Sometimes the brilliance of certain songs doesn't hit for you months, or even years. Everybody is familiar with this concept, right? Here are some songs that fit the bill for me, all of them are currently in heavy rotation on my iPod:
Broken Social Scene, "Ibi Dreams of Pavement (A Better Day)". "You Forgot It in People", as great as it is, feels like a time share, where each member's former (or current) band gets their proper allowance of recording tape. The songs could have carried subtitles straight out of "Friends", i.e. "KC Accidental (The One That Sounds like Do Make Say Think)", "Anthems for a Seventeen Year Old Girl (The One That Sounds Twee, like the Cranberries Back When They Were Good)", and "Shampoo Suicide (The One That Is Supposed to Sound Like Reggae, but not Rocking in that Zeppelin-y Way)".

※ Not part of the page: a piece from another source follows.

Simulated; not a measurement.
{"property": "wetting of a surface by a metal: the energies of its first pseudomorphic layers", "metal": "Ag", "substrate": "Rh(110)", "series": ["Whole layers on Rh(110), by the metal", "Whole layers of Ag, by the substrate"], "slab": "The slab was cut from the bulk crystal, and its lowest 3 atoms are held. Its cell has 11 atoms.", "method": "Plane-wave PAW DFT, with a dipole correction, a 18×13 k-mesh shifted off Γ and 0.15 eV of Gaussian smearing, from which the energies are extrapolated to none. r²SCAN+rVV10 (cutoff 450 eV) chose the structures. PBEsol (420 eV), rev-vdW-DF2 (420 eV) and RPBE (420 eV) relaxed those again wherever they give a value, with no wider search. Each of these has its own lattice constant. In the DFT code each final energy had a search for lower electronic states with collinear spins, which doesn't try every magnetic order. There is no spin–orbit, zero-point or thermal term, and no vibrations were calculated. The free atom is in each method's lowest state, which needn't be the real atom's.", "search": "Each layer has one atom in the face's smallest cell. It was relaxed from each deep hollow of the best stack so far. The stacks of two and three were also built whole on the clean slab, with each layer in either of its two deepest places, and relaxed. Each method then relaxed the best again from a shifted start with no symmetry, while the other places may be saddles. The buried layer began as the first, with its atom and the substrate's top one swapped. The face's smallest cell allows nothing with a longer period, such as a slightly denser or looser layer, a dislocation, a ripple, or an alloy or antiferromagnetic order within a layer, any of which could lie lower. The clean face is unreconstructed too, which favours wetting where the real one reconstructs.", "definitions": "A layer's energy is the best stack's with it less the best without it, for each atom, over the unstrained bulk metal. If the first is negative, a whole layer is lower than large islands on this bare surface, so the metal wets it in equilibrium. If it's positive, this pseudomorphic layer alone doesn't wet.", "known_errors": "This method missed our own mark against measurements. In r²SCAN+rVV10 the first layer's sign gave the observed growth in 29 of 35 pairs, and wrongly said 'wets' in 1 and 'does not wet' in 5, while guessing that metals alone are wetted gets 29. Most of the latter misses are cobalt's. Real growth needn't be in equilibrium, and no nitride or carbide was among those pairs. On twelve of their own faces, metals' layers, which should be zero, were within 0.04 eV of it (about 1% of their cohesive energies). The smallest cell can hold a layer that isn't stable. For 30 random pairs, r²SCAN+rVV10 relaxed the stacks again in a 2×2 cell, with no symmetry and from two starts. Four first layers fell by over 0.05 eV for each small cell (at most 0.31 eV, or 4% of that metal's cohesive energy), though none changed its sign. Eight stacks of two fell by over 0.05 eV (at most 0.96 eV, or 13%), including all three on nitrides and carbides, and two second layers' energies changed their signs. Stacks of three weren't tried.", "doubts": ["Some of these results are doubtful; see the notes after them."], "layers'_energies_over_the_bulk_metal_eV": {"layer 1": {"r²SCAN+rVV10": -0.44, "PBEsol": -0.48, "rev-vdW-DF2": -0.48, "RPBE": -0.43}, "layer 2": {"r²SCAN+rVV10": -0.02, "PBEsol": -0.02, "rev-vdW-DF2": -0.01, "RPBE": 0.02}, "layer 3": {"r²SCAN+rVV10": 0.05, "PBEsol": 0.06, "rev-vdW-DF2": 0.05, "RPBE": 0.07}}, "agreement_on_the_sign": {"layer 1": "all 4 methods agree", "layer 2": "too close to tell, as a value is within 0.04 eV of zero", "layer 3": "all 4 methods agree"}, "first_layer's_change_of_the_surface_energy_J_per_m2": {"r²SCAN+rVV10": -0.7, "PBEsol": -0.76, "rev-vdW-DF2": -0.75, "RPBE": -0.65}, "first_layer's_binding_against_free_atoms_eV": {"r²SCAN+rVV10": 3.61, "PBEsol": 3.57, "rev-vdW-DF2": 3.24, "RPBE": 2.44}, "first_layer_buried_under_the_substrate's_top_layer_over_lying_on_it_eV": {"r²SCAN+rVV10": 1.27, "PBEsol": 1.34, "rev-vdW-DF2": 1.3, "RPBE": 1.27}, "free_atom's_unpaired_electrons": {"r²SCAN+rVV10": 1.0, "PBEsol": 1.0, "rev-vdW-DF2": 1.0, "RPBE": 1.0}, "bulk_metal_cohesive_energy_eV": {"r²SCAN+rVV10": 3.17, "PBEsol": 3.09, "rev-vdW-DF2": 2.77, "RPBE": 2.02}, "in_r²SCAN+rVV10": {"surface_cell_ang": [[2.679, 0.0], [0.0, 3.788]], "bulk_metal": "fcc, with a = 4.077 Å", "principal_strains_of_the_layers_percent": {"against its own fcc (110)": [-7.1, -7.1]}, "clean_slab": {"work_function_eV": 4.58}, "with 1 layer": {"neighbours_beneath_from_the_first_layer_up": ["4 Rh at 2.80 Å and 1 Rh at 2.86 Å, and straight above Rh at a depth of 2.86 Å"], "bader_charges_from_the_first_layer_up_e": [0.03], "Hirshfeld_moments_from_the_first_layer_up_muB": [0.0], "top_layer's_d_band_centre_within_-10_to_8_eV_of_the_Fermi_level_eV": -3.98, "work_function_eV": 4.46, "atoms_ang": ["Rh 0.000 0.000 2.000", "Rh 1.339 1.894 3.339", "Rh 0.000 0.000 4.679", "Rh 1.339 1.894 6.034", "Rh 0.000 0.000 7.346", "Rh 1.339 1.894 8.694", "Rh 0.000 0.000 10.034", "Rh 1.339 1.894 11.357", "Rh 0.000 0.000 12.697", "Rh 1.339 1.894 14.047", "Rh 0.000 0.000 15.341", "Ag 1.339 1.894 16.906"]}, "with 2 layers": {"neighbours_beneath_from_the_first_layer_up": ["2 Rh at 2.80 Å, 2 Rh at 2.81 Å and 1 Rh at 2.86 Å, and straight above Rh at a depth of 2.86 Å", "4 Ag at 2.78 Å and 1 Rh at 3.11 Å, and straight above Rh at a depth of 3.10 Å"], "bader_charges_from_the_first_layer_up_e": [0.02, 0.02], "Hirshfeld_moments_from_the_first_layer_up_muB": [0.0, 0.0], "top_layer's_d_band_centre_within_-10_to_8_eV_of_the_Fermi_level_eV": -4.31, "work_function_eV": 4.17, "atoms_ang": ["Rh 0.000 0.000 2.000", "Rh 1.339 1.894 3.339", "Rh 0.000 0.000 4.679", "Rh 1.340 1.894 6.037", "Rh 0.000 0.000 7.339", "Rh 1.340 1.894 8.693", "Rh 0.001 0.000 10.039", "Rh 1.340 1.894 11.347", "Rh 0.001 0.000 12.711", "Rh 1.340 1.894 14.047", "Rh 0.001 0.000 15.330", "Ag 1.340 1.894 16.907", "Ag 2.679 3.788 18.435"]}, "with 3 layers": {"neighbours_beneath_from_the_first_layer_up": ["4 Rh at 2.79 Å and 1 Rh at 2.85 Å, and straight above Rh at a depth of 2.85 Å", "4 Ag at 2.82 Å and 1 Rh at 3.15 Å, and straight above Rh at a depth of 3.15 Å", "4 Ag at 2.80 Å and 1 Ag at 3.17 Å, and straight above Ag at a depth of 3.17 Å"], "bader_charges_from_the_first_layer_up_e": [0.03, 0.02, 0.0], "Hirshfeld_moments_from_the_first_layer_up_muB": [0.0, 0.0, 0.0], "top_layer's_d_band_centre_within_-10_to_8_eV_of_the_Fermi_level_eV": -4.36, "work_function_eV": 4.25, "atoms_ang": ["Rh 0.000 0.000 2.000", "Rh 1.339 1.894 3.339", "Rh 0.000 0.000 4.679", "Rh 1.339 1.894 6.033", "Rh 0.000 0.000 7.342", "Rh 1.340 1.894 8.695", "Rh 0.000 0.000 10.033", "Rh 1.340 1.894 11.352", "Rh 0.000 0.000 12.704", "Rh 1.340 1.894 14.044", "Rh 0.000 0.000 15.340", "Ag 1.340 1.894 16.897", "Ag 2.679 3.788 18.494", "Ag 4.018 5.682 20.068"]}, "with the buried layer": {"top_atoms_ang": ["Rh 0.000 0.000 12.690", "Rh 1.339 1.894 14.025", "Ag 0.000 0.000 15.513", "Rh 1.339 1.894 16.838"]}}, "notes_on_the_results": {"doubts": ["The clean slab is magnetic in r²SCAN+rVV10, which may be an artefact, and the energies there include whatever of that magnetism the metal quenches."]}, "run_times": ["r²SCAN+rVV10 relaxation of a bulk metal in the DFT code, 2 runs (1 atoms): 8 to 9 s each on 8 vCPUs (AMD EPYC).", "r²SCAN+rVV10 relaxation of a clean slab (11 atoms): 296 s on 16 vCPUs (AMD EPYC).", "r²SCAN+rVV10 relaxation of whole layers, with the search for lower states, in the DFT code, 16 runs (12 to 14 atoms): 265 to 939 s each on 8 vCPUs (AMD EPYC, AMD EPYC 9755, Intel Xeon).", "r²SCAN+rVV10 relaxation of whole layers from a shifted start, with no symmetry, in the DFT code, 4 runs (12 to 14 atoms): 130 to 151 s each on 8 vCPUs (AMD EPYC).", "PBEsol relaxation of a bulk metal in the DFT code, 2 runs (1 atoms): 8 s each on 8 vCPUs (AMD EPYC).", "PBEsol relaxation of a clean slab (11 atoms): 32 s on 16 vCPUs (AMD EPYC).", "PBEsol relaxation of whole layers, with the search for lower states, in the DFT code, 4 runs (12 to 14 atoms): 90 to 139 s each on 8 vCPUs (AMD EPYC).", "PBEsol relaxation of whole layers from a shifted start, with no symmetry, in the DFT code, 4 runs (12 to 14 atoms): 48 to 104 s each on 8 vCPUs (AMD EPYC).", "rev-vdW-DF2 relaxation of a bulk metal in the DFT code, 2 runs (1 atoms): 6 to 8 s each on 8 vCPUs (AMD EPYC).", "rev-vdW-DF2 relaxation of a clean slab (11 atoms): 38 s on 16 vCPUs (AMD EPYC).", "rev-vdW-DF2 relaxation of whole layers, with the search for lower states, in the DFT code, 4 runs (12 to 14 atoms): 97 to 111 s each on 8 vCPUs (AMD EPYC).", "rev-vdW-DF2 relaxation of whole layers from a shifted start, with no symmetry, in the DFT code, 4 runs (12 to 14 atoms): 57 to 129 s each on 8 vCPUs (AMD EPYC).", "RPBE relaxation of a bulk metal in the DFT code, 2 runs (1 atoms): 8 s each on 8 vCPUs (AMD EPYC).", "RPBE relaxation of a clean slab (11 atoms): 40 s on 16 vCPUs (AMD EPYC).", "RPBE relaxation of whole layers, with the search for lower states, in the DFT code, 4 runs (12 to 14 atoms): 96 to 139 s each on 8 vCPUs (AMD EPYC).", "RPBE relaxation of whole layers from a shifted start, with no symmetry, in the DFT code, 4 runs (12 to 14 atoms): 48 to 88 s each on 8 vCPUs (AMD EPYC).", "r²SCAN+rVV10 single point of a clean slab, with the search for lower states, in the DFT code (11 atoms): 188 s on 16 vCPUs (AMD EPYC).", "r²SCAN+rVV10 states of a free atom in the DFT code (1 atoms): 28 s on 8 vCPUs (AMD EPYC).", "PBEsol single point of a clean slab, with the search for lower states, in the DFT code (11 atoms): 56 s on 16 vCPUs (AMD EPYC).", "PBEsol states of a free atom in the DFT code (1 atoms): 9 s on 8 vCPUs (AMD EPYC).", "rev-vdW-DF2 single point of a clean slab, with the search for lower states, in the DFT code (11 atoms): 64 s on 16 vCPUs (AMD EPYC).", "rev-vdW-DF2 states of a free atom in the DFT code (1 atoms): 23 s on 8 vCPUs (AMD EPYC).", "RPBE single point of a clean slab, with the search for lower states, in the DFT code (11 atoms): 69 s on 16 vCPUs (AMD EPYC).", "RPBE states of a free atom in the DFT code (1 atoms): 10 s on 8 vCPUs (AMD EPYC)."]}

Finally, here is a song that justifies the need to have five guitarists among the twelve people onstage from seven different bands. It truly sounds like all those bands mashed into one song, with guitars wailing like vacuum cleaners over what passes for the tune, a vocal that demands for you to shout along with it, and just when you think they can't throw any more madness into a five minute track, along comes a horn-driven ending that kicks everything up a level (the ending could use another two minutes, one of the only weaknesses of the song). The loudest and best thing they've ever done, possibly. Too bad most of the album that followed it was indulgent, overly long, similarly overproduced junk (note: this is probably the reason that it took me so long to come around to this song -- I couldn't bear to sit through the entire album).
Michael Jackson, "Billie Jean". One of my all-time growers -- I didn't start liking it until I dunno, the late 90's? What was I thinking? All the child molesting allegations in the world can't dampen this song's funky sheen. Even the notion of Michael being slapped with a paternity suit in 1983 can't make this the least bit laughable (although I suppose the sex is implied, not confirmed, in the song's lyrics).
Bangles, "Manic Monday". For those who don't remember the 80's, Prince was essentially Pharrell + Radiohead + Christina Aguilera. He needed an airline hangar to contain his critical acclaim, he could rock, he could funk, and he could raunch. He played, wrote, and performed on big hits for several other artists, all of which owed a large part of their success to him. I heard "Sexy MF" a couple of weeks ago for the first time in ages, and while thinking about how easily its lyrics could be incorporated into contemporary hip-hop (why haven't the Ying Yang Twins covered this yet?), I realized that I'd forgotten that Prince, when he wanted to, could write 60's-style girl group songs with the best of them. Of course, this being Prince, there has to a line about getting busy ("He tells me in his bedroom voice / C'mon honey, let's go make some noise) but otherwise this is bittersweet pop at its finest.
Bardo Pond, "From the Sky". Most often, one isn't in the mood to sit through a 31-minute song. That's what kept me at arm's length from the final track on the "Cypher Documents" compilation, but the song absolutely crushes, like the vocal-less middle section of "Destroying Angel" stretched out for another half hour.